Originally Posted by MidwestMom
This may not be the proper thread to post this, but I have a question: with the news today of Juan Carlos' pending abdication, do any of you think there will be more among the 'older' generation of royals? Personally, I'm not too sure. I think if QEII were going to abdicate, she would have done it by now. Harald in Norway has had some health problems, and the Japanese emperor is getting on in years. Both of their heirs seem to be well prepared. I can't see Margarethe stepping down at all! But if she did, I think Frederik would do a fine job.
Just some ramblings from an American, who is seriously thinking of getting a bumper sticker that says '' Bring Back the Monarchy'' !
Abdications are rare in Scandinavia and the UK.
Interesting that you want to bring back the monarchy in a country so obsessed with 1776, founding fathers, an outdated constitution etc. But I do get the impression that many americans haven't really cut the umbillical cord to UK. You constantly refer to her as "the Queen" - not the Queen of England (as you do the Queen of Denmark). This in a way puts her on par with "the President" - whom you of course refer to that way because it is YOUR president. Is the Queen of England in some unresolved way YOUR Queen? I bet Freud could get a lot out of that. LOL.
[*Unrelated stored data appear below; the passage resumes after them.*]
First-principles data

We ran r2SCAN meta-GGA on triclinic Ti3Au3Zn3Al2Ga (P-1) (P-1 ordered phase, 56% dissimilar pairs) and found that its ΔHf is -0.4 eV per atom. We ran HSE06 hybrid DFT on tetragonal LaAgSbF (P4/nmm) and found that its calculated bandgap is 0.2 eV. When Zn4SSe2Te (Pmm2) is calculated with DFT (PBEsol), the bulk modulus is 63 GPa. When orthorhombic In2Al3As3Sb2 (Imm2) is calculated with DFT (PBEsol), the average volume per atom is 27 A^3/atom.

Simulation summary

Compound  Space group  Theory  Remark  Formation energy referenced to the P2/m phases of Hf2ZrN2 and Hf2TiN2 [meV atom⁻¹]
Hf4ZrTiN4  Pm  DFT-LDA  doubtful: it includes the strain energy of another functional's geometry  14.65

DFT results

MnNi2 (#141), (0 0 1) surface plane, 16.2 Å film by MEAM (force field) → surface energy 1.8 J/m²
Ga2AlBAs4 (#8), (0 1 0) surface plane, 7.7 Å film by optPBE-vdW → ionization potential 5.2 eV
CoNi3Cu2Al6 (#38), gallium replacing aluminum (next to 6 Al, 2 Cu and 6 Ni), 1 in 12 by r2SCAN → density of states within about 0.4 eV of the Fermi level 0.375 states/eV per atom
Co5CuGa4 (P4/mmm), (101) surface, 11.1 Å film by HSE06 → calculated band gap 0.0 eV
MgSc2Au (#123) by PBEsol → density of states within about 0.4 eV of the Fermi level 0.746 states/eV per atom
CsNaPH (#156) by HSE06 → calculated widest gap near the Fermi level 1.887 eV, calculated gap between filled and empty levels 1.887 eV
Ca2N2I (#15), (0 1 0) surface plane, 6.1 Å film by LDA (remark: doubtful: it includes the strain energy of another functional's geometry) → surface energy 0.7 J/m²
ZnVO3 (Cmcm), (010) surface, 10.2 Å film by r²SCAN+rVV10 → electron affinity 4.3 eV
ordered In0.5Al0.5P0.5Sb0.5 (#156), (11-20) surface plane, 6.4 Å film by HSE06@PBE → electron affinity 4.1 eV
PtSi (I4/mcm), (101) surface, 8.0 Å film by AM05 → density of states within about 0.2 eV of the Fermi level 0.472 states/eV per atom
BaCaZn, (100)-oriented film, about 14 Å thick (on the ordered crystal's own axes), with Cd for the outermost Ca by HISS+SOC → calculated band gap 0.0 eV
ordered LaSe0.5S0.5Te2 (#38), 2D form, 1 layer by HSE06+D3(BJ) (remark: doubtful: it includes the strain energy of another functional's geometry) → formation energy -1.4 eV per atom
hexagonal GaTe (P63/mmc), Sc substituting for Ga, 1 in 16 by r²SCAN+rVV10 → lattice constant a 4.089 Å, lattice constant c 17.06 Å, mean distance from the doped site to its 4 nearest neighbours 2.740 Å, change in volume per atom 1.463 %
Mg3RuPd2Sn3 (P-62m) by TM → density of states within about 0.4 eV of the Fermi level 0.434 states/eV per atom
K3TiNb2O9 (#164) by PBEsol → density of states within about 0.4 eV of the Fermi level 0.372 states/eV per atom
WC-type molybdenum monocarbide, nitrogen replacing carbon, 1 in 18 by r2SCAN → lattice constant a 2.909 Å, lattice constant c 2.816 Å, mean distance from the doped site to its 6 nearest neighbours 2.191 Å, change in volume per atom -0.188 %
Au3Al2 (Pnma), (100) surface, 11.9 Å film by HSEsol → density of states within about 0.2 eV of the Fermi level 0.280 states/eV per atom
Mg3Sc4Rh (P4/mmm), (110) surface, 11.5 Å film by HSE06 (remark: doubtful) → work function 3.5 eV
Nb6PtAl (#200), neutral platinum-on-niobium antisite, 32-atom cell, from the pure elements by BLYP (remark: doubtful: it includes the strain energy of another functional's geometry) → formation energy -1.2 eV
IrAl3 (#62), indium replacing aluminum (site 1 of 2), 1 in 24 by BEEF-vdW → density of states within about 0.4 eV of the Fermi level 0.275 states/eV per atom
Ta2WMoP4 (P-6m2) by SevenNet-0 (machine-learned potential) → lowest optical phonon at the zone centre (negative if imaginary) 65.03 cm⁻¹
CaZrIr4Si4 (#123), aluminum replacing silicon (site 2 of 2), 1 in 16 by PET-MAD-S 1.6 (machine-learned potential) → substitution energy 0.6 eV
CoCu2Al (#160), (11-20) surface plane, 7.8 Å film by PET-OMat-S (machine-learned potential) → surface energy 1.5 J/m²
LaRhNiSi2 (I-4m2), (100) surface, 6.1 Å film by r2SCAN → work function 3.8 eV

Personally, I think that monarchy is superiour to the republic. It's my impression that division rules in republics, because a huge minority (and in USA's case sometimes the majority) voted against a president and thus find it difficult to reconcile the fact that this person is supposed to represent you (even though you actively voted against him). I could write a lot on that, but won't bore you.
Just one last thing, though. It seems that cracks are showing in some republics. USA is the oldest real republic out there and looking from over here, the Americans seem really discontent with the political system and situation, not least the presidency. The monarchy seems to work as a valve for such dissent as the head of state isn't affected by day-to-day operations, so to speak.
Also, the republic is fairly young. Working for a hundred years or two is perhaps not the ultimate test of a form of government. Only time will tell - but the Danish monarchy have existed five times as long as the US republic. In some ways it's still in it's infancy.